God must like it.  He made it!  God must like materiality!  He must like mundane things!  And to show how much He likes it, in the Book of the Revelation, there is to be a recreation of this fallen universe [Revelation 21:1-22:5].  God intends for it to be stable and beautiful and viable before Him forever.  And I can give you an avowal of that in ordinary science.  All matter is eternal; matter is indestructible.  God made it and He must like it.  So this passage concerns that: things of this materiality, of this mundane world and life.  He says here, "I will not destroy the fruit of your ground," talking about this world, then He says, "before the time in the field, saith the Lord of hosts" [Malachi 3:11].  

These blessings that He promises are for us, in this time, in this life.  God says: "If you do not believe that, try Me, prove Me, and see if I will not open the floodgates of glory and pour you out such blessings that you will not find room to receive them" [Malachi 3:10].  

When I was graduated from the seminary, I was called to my first full-time pastorate and it happened to be in a college town.  One of the leading deacons in the church was the dean of the college, and he was bitterly opposed to tithing; he spoke against it.  However I might try, he was an opponent of this appeal from God that the people tithe.  And to prove his point, he pointed to George Hurst who was a member of the congregation: George Hurst had been a very well-to-do man, and a tither, and known as such; but he had lost everything he possessed, and had gone into bankruptcy, and lived in poverty.  This was in the days of the Depression.

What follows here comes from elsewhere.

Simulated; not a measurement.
{"formula": "CaMn4S8", "space_group": "R-3m", "property": "orbital make-up of the electronic states", "method": {"name": "r²SCAN, with Löwdin's projections of the states", "program": "our DFT code", "known_error": "In our tests on 61 crystals, our DFT code and VASP agreed within 0.05 eV on a centre and 1 point on a share nine times in ten, but another choice of orbitals often changes a share by 10 to 60% of itself, and typically moves a centre by 0.1 eV, or by 0.3 for an early metal's d and 0.7 for a metal's p."}, "notes": ["Our DFT code projects the states on free atoms' orbitals, made orthogonal by Löwdin's method, and our own script averages over energy, so counts and shares are approximate.", "A shell's centre is the mean energy of the middle 80% of its filled states, over all its element's atoms, and its marks are the means around their 10% and 90% points. Its count includes its share of the bonds, so a formally empty shell has one too.", "Energies are from the Fermi level, and states are counted down to −12 eV, or −17 for S 3p. A shell may have gaps between its marks, so its centre is a mean and needn't be a level. Weight in a distant band can pull a mark far out, and the centre too.", "Densities of states are of both spins, and are converged to about 5%, except beside narrow peaks and in dips. Those at the Fermi level are averaged over about 0.1 eV, so beside a steep edge they take in its tail.", "The rest of the states lies in shells that aren't named, such as most elements' outer s, or in no orbital, as between the atoms. Most metals' empty p shells aren't projected on, so their neighbours' counts and shares take in part of that weight.", "The empty d shell of Ca is projected on for the shares, and not for the counts.", "The d shell of Ca is wide enough to take in part of the neighbours' states, so its weight at the Fermi level can be too high.", "The remaining notes are on the crystal's structure and ground state.", "Without a U, r²SCAN can turn an insulating sulfide or selenide with moments into a metal, as r²SCAN did GaV₄S₈ in our tests, though most such metals had no gap in HSE06 either.", "r²SCAN can give a metal moments that are too large, or that the real one lacks, and can choose the wrong order."], "caution": "The crystal's structure or ground state is in some doubt; see the notes after the results.", "structure": {"cell": {"a": 7.157, "c": 17.964}, "sites": [["Ca", "3a", 0, 0, 0], ["Mn", "3b", 0, 0, 0.5], ["Mn", "9e", 0.5, 0, 0], ["S", "6c", 0, 0, 0.2634], ["S", "18h", 0.1495, 0.8505, 0.5912]], "relaxed_in": "r²SCAN", "starting_structure": "a calculated one from the Materials Project"}, "values": {"filled_shells": {"Mn 3d": {"electrons_per_atom": 5.2, "centre_eV": -3.68, "lower_mark_eV": -5.2, "upper_mark_eV": -1.8}, "S 3p": {"electrons_per_atom": 4.7, "centre_eV": -3.38, "lower_mark_eV": -5.3, "upper_mark_eV": -1.3}}, "states_at_the_fermi_level_per_eV_per_atom": 0.31, "mean_states_per_eV_per_atom_in_ranges_from_the_fermi_level": {"−1.5 to 0 eV": 0.32, "−0.3 to 0 eV": 0.25, "0 to 0.3 eV": 0.32, "0 to 1.5 eV": 0.73}, "shares_at_the_fermi_level_percent": {"S 3p": 52, "Mn 3d": 40, "Ca 3d": 2, "the rest": 5}, "states_at_the_fermi_level_per_eV_per_atom_of_its_element": {"Ca 3d": 0.079, "Mn 3d": 0.4, "S 3p": 0.26}}, "ground_state": {"method": "r²SCAN", "program": "our DFT code", "energy_above_hull_meV_per_atom": 98, "magnetic_order": "ferrimagnetic"}, "notes_on_the_results": {"notes": ["Within 1.5 eV of the Fermi level the density of states, per eV and atom and averaged over about 0.1 eV, is highest (1.28) at +1.35 eV. Within 1.5 eV of the Fermi level it is lowest (0.13) at −0.30 eV.", "The remaining notes are on the crystal's structure and ground state.", "Another structure of this formula, one from the Materials Project in space group R-3m too but with its atoms arranged differently, lies 55 meV per atom below the crystal.", "The Mn ions lie on a symmetry axis and, by a rough count from the net moment, may have their d level partly filled, and no run started from a Jahn–Teller distortion that alternates from ion to ion. So r²SCAN could have missed a gap that needs such a distortion, or an order of the orbitals or charges."]}, "run_times": {"this_property": ["Our DFT code, r²SCAN single point with density of states, 2 runs (13 atoms, 6×6×6 k-mesh, 11×11×11 k-mesh for the density of states, spin-polarised): 57 to 78 s each on 16 vCPUs (Intel Xeon).", "Of these, the runs added for the analysis of the shells (methods run: r²SCAN) used 21 vCPU-minutes.", "Of these, the runs added for the analysis of the Fermi level (methods run: r²SCAN) used 15 vCPU-minutes.", "A calculation may also rest on runs that weren't added for it."]}}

And that dean of the college and deacon of the church would stand up and say, "You think tithing is blessed of God and we ought to tithe?  Look at him!  Look at George Hurst, bankrupt and in poverty, and he was a tither."

Being young, I was just twenty-seven years old then, it was a thing that was such an obstacle to me until I was just lost before it.  Somehow God has a way of helping.  And on a Sunday morning, a service like this, down that aisle came George Hurst, put his arms around me, and in a flood of tears made a confession.  I had the people seated, and I said, “George, you tell them what you said to me with so many tears.”

And George Hurst stood there before that congregation and said: “In these years past I faithfully tithed.  I set aside for God one-tenth of everything that He gave into my hand, and I was prospered and became well-to-do.  Then greed seized me.  And instead of sharing with God what the Lord had bestowed upon me, I kept it all to myself, and I no longer tithed.”  And he said, “From that day unto this, I began to lose everything that I had, everything I possessed, and finally came to bankruptcy and to poverty.”   And he said, “I’m standing here before our young pastor and before you, and I am pledging before God that all that He places in my hands I will faithfully set aside one-tenth for Him.”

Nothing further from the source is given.